- _TASK DIRECTIONS_:
Please find the lines in the following records that hold "defects", and copy them.

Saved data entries
+++

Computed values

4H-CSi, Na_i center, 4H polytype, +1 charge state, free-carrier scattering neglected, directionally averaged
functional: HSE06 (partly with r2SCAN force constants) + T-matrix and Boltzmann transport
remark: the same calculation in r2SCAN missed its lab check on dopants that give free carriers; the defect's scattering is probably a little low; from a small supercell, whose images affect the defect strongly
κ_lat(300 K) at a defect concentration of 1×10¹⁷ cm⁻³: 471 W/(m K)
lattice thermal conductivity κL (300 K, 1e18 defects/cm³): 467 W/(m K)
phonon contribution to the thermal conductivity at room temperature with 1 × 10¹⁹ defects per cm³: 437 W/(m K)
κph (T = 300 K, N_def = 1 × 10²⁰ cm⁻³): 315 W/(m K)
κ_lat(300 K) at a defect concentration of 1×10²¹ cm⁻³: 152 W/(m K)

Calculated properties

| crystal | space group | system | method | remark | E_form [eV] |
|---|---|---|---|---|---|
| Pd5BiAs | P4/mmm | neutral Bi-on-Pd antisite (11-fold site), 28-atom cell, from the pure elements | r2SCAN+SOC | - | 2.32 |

+++

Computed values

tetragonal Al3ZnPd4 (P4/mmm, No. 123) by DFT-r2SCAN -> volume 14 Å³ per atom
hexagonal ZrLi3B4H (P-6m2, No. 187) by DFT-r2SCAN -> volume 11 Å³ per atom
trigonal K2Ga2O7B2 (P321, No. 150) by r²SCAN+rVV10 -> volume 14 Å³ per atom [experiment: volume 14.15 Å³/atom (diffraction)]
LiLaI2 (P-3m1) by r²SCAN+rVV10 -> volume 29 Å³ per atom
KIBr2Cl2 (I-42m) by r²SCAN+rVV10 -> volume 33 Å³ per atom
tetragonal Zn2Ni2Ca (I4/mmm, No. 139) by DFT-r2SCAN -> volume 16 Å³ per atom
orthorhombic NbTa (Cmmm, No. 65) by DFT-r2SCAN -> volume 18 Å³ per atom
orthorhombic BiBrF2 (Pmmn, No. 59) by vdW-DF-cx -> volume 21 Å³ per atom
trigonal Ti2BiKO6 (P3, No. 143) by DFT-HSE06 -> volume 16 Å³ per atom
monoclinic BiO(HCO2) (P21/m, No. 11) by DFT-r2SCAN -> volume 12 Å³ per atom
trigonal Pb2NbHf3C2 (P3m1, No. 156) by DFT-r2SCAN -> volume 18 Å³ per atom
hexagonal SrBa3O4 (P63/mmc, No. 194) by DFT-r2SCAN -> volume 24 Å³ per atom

+++

- _RESPONSE BELOW_:
lattice thermal conductivity κL (300 K, 1e18 defects/cm³): 467 W/(m K)
phonon contribution to the thermal conductivity at room temperature with 1 × 10¹⁹ defects per cm³: 437 W/(m K)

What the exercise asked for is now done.